[What to do] Find the line with "Ir 3.682 2.67 18.39" in the records below. Copy it and every line after it, up to and including the line with "MnPt7 (P4/mmm), relaxed".

[Stored data entries]
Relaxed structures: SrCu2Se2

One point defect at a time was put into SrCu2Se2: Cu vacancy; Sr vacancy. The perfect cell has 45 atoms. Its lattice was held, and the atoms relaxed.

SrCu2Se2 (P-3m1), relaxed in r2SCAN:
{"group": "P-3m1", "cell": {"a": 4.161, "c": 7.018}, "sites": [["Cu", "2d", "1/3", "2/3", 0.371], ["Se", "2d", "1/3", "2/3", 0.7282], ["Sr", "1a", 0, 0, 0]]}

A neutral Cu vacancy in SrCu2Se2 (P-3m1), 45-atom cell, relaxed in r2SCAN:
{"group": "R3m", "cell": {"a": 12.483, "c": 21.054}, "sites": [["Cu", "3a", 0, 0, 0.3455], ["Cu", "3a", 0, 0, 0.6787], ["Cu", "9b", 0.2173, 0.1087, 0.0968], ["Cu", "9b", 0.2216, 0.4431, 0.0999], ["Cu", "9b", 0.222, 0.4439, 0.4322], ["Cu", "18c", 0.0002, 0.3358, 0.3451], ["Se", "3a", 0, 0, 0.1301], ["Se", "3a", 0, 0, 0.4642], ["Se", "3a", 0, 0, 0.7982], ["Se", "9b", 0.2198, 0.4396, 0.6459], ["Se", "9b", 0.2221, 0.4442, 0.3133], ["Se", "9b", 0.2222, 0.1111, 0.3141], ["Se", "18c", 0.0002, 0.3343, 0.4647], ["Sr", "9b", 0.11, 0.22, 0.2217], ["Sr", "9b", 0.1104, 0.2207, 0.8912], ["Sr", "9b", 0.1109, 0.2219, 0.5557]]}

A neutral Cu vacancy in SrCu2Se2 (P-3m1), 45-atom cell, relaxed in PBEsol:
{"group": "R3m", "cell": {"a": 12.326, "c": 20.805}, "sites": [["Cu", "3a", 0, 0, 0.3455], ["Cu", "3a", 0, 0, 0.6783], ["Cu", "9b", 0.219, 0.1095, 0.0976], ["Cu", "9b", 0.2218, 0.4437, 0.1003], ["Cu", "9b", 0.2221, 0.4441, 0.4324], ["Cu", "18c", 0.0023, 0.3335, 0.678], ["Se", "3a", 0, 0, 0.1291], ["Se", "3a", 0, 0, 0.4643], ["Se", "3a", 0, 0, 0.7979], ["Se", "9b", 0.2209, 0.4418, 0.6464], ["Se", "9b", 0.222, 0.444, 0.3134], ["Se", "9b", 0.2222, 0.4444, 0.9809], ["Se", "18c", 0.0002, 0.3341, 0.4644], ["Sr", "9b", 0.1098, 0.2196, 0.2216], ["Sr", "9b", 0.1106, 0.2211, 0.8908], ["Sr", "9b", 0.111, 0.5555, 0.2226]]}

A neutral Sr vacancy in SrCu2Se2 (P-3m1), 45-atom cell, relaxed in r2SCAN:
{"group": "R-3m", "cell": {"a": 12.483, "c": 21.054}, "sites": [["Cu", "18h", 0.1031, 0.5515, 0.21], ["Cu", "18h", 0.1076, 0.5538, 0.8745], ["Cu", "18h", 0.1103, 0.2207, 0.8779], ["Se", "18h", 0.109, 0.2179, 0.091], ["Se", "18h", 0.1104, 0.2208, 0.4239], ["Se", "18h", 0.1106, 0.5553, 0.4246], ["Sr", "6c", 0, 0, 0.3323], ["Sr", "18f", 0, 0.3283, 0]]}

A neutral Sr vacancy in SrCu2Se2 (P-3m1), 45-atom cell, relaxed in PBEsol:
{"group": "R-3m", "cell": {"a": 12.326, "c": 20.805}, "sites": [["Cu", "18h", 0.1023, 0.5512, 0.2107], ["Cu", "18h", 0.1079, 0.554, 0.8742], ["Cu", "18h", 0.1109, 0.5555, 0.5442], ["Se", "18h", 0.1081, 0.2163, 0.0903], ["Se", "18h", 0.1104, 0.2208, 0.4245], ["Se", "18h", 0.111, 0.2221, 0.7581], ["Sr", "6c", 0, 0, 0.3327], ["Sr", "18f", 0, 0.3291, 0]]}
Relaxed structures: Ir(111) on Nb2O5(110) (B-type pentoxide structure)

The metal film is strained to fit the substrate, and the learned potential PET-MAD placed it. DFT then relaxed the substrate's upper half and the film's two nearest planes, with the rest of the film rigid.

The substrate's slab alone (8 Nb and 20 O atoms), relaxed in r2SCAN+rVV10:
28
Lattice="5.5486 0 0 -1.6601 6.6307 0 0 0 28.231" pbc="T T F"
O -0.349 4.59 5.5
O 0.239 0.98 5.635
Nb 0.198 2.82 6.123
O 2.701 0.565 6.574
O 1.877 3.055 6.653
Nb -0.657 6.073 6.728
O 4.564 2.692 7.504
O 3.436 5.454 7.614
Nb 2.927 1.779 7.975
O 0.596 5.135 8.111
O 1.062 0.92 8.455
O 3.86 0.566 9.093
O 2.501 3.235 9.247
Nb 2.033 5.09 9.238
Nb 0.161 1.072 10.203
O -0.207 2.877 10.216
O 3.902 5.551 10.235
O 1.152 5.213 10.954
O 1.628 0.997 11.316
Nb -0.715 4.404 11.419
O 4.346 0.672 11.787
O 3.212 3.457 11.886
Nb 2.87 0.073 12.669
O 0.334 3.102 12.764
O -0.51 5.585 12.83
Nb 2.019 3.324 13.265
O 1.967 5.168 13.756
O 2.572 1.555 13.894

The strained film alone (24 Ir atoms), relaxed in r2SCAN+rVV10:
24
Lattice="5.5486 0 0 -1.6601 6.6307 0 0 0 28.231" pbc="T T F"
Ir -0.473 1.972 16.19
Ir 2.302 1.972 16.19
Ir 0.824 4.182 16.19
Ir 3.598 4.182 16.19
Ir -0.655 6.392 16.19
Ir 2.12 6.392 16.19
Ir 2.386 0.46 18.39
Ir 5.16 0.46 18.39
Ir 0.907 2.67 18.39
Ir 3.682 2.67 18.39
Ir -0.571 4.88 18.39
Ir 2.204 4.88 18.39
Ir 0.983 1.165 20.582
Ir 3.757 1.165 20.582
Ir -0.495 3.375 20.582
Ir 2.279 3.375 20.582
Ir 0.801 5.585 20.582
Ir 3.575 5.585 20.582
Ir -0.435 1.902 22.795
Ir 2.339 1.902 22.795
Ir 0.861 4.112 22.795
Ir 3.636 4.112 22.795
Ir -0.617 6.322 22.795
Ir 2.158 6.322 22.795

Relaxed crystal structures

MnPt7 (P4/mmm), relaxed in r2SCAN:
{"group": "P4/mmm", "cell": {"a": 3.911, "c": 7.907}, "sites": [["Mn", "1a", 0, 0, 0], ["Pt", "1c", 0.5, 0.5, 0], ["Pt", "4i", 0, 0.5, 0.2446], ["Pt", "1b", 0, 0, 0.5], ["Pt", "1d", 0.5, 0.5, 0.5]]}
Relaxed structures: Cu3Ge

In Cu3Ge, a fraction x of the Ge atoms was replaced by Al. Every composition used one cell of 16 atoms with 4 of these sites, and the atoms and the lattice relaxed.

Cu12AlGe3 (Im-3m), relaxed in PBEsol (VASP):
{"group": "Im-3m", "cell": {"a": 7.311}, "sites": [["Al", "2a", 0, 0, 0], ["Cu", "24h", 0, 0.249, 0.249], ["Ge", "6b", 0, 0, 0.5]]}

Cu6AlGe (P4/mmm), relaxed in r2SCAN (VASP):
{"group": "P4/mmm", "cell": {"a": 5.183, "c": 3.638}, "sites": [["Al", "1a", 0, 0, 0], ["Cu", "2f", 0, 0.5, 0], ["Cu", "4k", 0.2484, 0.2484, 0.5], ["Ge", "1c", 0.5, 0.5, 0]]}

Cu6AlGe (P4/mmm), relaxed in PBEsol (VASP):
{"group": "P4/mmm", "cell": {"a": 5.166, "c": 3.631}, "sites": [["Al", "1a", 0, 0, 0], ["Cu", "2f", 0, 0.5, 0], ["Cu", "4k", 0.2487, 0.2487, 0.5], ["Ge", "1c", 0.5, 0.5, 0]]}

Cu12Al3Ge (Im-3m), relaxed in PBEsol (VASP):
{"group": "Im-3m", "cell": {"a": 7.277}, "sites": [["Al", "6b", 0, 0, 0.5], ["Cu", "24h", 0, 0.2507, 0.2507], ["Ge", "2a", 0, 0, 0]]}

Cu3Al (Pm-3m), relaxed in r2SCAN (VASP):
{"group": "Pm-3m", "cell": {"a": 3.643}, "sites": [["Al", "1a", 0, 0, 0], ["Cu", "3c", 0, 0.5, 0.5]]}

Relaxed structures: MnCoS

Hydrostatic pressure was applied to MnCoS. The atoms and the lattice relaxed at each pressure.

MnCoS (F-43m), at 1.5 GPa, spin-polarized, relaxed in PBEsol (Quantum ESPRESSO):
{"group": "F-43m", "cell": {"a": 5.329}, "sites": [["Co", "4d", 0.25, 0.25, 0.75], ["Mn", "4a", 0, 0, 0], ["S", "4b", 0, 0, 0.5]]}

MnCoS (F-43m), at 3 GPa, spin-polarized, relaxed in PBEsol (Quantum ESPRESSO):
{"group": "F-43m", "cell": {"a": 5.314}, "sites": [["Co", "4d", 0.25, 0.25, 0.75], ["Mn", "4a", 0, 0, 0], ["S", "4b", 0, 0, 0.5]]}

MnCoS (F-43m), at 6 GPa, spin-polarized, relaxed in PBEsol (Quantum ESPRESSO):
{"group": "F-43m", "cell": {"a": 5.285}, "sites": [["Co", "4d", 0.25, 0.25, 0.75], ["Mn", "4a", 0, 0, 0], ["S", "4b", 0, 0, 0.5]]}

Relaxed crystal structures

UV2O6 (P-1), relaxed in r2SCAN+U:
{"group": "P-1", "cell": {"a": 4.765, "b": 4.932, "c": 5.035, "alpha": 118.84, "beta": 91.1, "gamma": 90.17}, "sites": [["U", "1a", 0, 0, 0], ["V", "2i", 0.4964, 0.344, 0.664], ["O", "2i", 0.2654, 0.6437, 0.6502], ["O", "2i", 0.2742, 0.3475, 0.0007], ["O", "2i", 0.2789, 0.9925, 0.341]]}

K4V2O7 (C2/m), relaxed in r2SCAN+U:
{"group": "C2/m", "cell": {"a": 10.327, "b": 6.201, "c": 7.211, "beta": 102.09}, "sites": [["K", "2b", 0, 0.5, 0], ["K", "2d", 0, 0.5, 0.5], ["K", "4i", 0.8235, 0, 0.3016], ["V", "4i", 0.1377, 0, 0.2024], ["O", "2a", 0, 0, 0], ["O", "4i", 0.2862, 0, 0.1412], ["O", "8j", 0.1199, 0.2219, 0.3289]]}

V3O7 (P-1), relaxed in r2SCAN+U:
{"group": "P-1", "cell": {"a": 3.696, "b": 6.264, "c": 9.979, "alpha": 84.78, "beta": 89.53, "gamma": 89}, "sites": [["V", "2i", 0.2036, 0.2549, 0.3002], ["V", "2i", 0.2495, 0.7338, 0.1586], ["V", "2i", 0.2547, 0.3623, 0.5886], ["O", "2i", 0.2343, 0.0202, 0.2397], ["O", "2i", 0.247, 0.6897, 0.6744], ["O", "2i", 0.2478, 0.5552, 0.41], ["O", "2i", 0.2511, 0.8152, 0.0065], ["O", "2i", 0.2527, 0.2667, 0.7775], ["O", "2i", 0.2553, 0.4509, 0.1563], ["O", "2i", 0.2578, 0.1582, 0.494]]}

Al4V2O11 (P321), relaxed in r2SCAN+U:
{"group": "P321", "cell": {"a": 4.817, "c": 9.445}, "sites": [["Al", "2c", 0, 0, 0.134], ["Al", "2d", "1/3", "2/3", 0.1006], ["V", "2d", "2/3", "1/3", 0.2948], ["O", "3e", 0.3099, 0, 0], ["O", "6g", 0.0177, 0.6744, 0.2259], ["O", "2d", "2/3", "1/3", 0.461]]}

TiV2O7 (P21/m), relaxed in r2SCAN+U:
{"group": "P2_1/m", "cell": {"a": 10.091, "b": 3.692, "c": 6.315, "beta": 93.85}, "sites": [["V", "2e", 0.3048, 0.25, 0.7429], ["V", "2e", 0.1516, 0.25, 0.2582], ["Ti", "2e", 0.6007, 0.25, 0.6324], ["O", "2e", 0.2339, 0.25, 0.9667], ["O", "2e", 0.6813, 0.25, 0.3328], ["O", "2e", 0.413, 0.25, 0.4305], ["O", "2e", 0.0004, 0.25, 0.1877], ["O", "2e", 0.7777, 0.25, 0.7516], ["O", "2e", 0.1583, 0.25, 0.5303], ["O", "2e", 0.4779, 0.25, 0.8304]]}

[Your response]
Ir 3.682 2.67 18.39
Ir -0.571 4.88 18.39
Ir 2.204 4.88 18.39
Ir 0.983 1.165 20.582
Ir 3.757 1.165 20.582
Ir -0.495 3.375 20.582
Ir 2.279 3.375 20.582
Ir 0.801 5.585 20.582
Ir 3.575 5.585 20.582
Ir -0.435 1.902 22.795
Ir 2.339 1.902 22.795
Ir 0.861 4.112 22.795
Ir 3.636 4.112 22.795
Ir -0.617 6.322 22.795
Ir 2.158 6.322 22.795

Relaxed crystal structures

MnPt7 (P4/mmm), relaxed in r2SCAN:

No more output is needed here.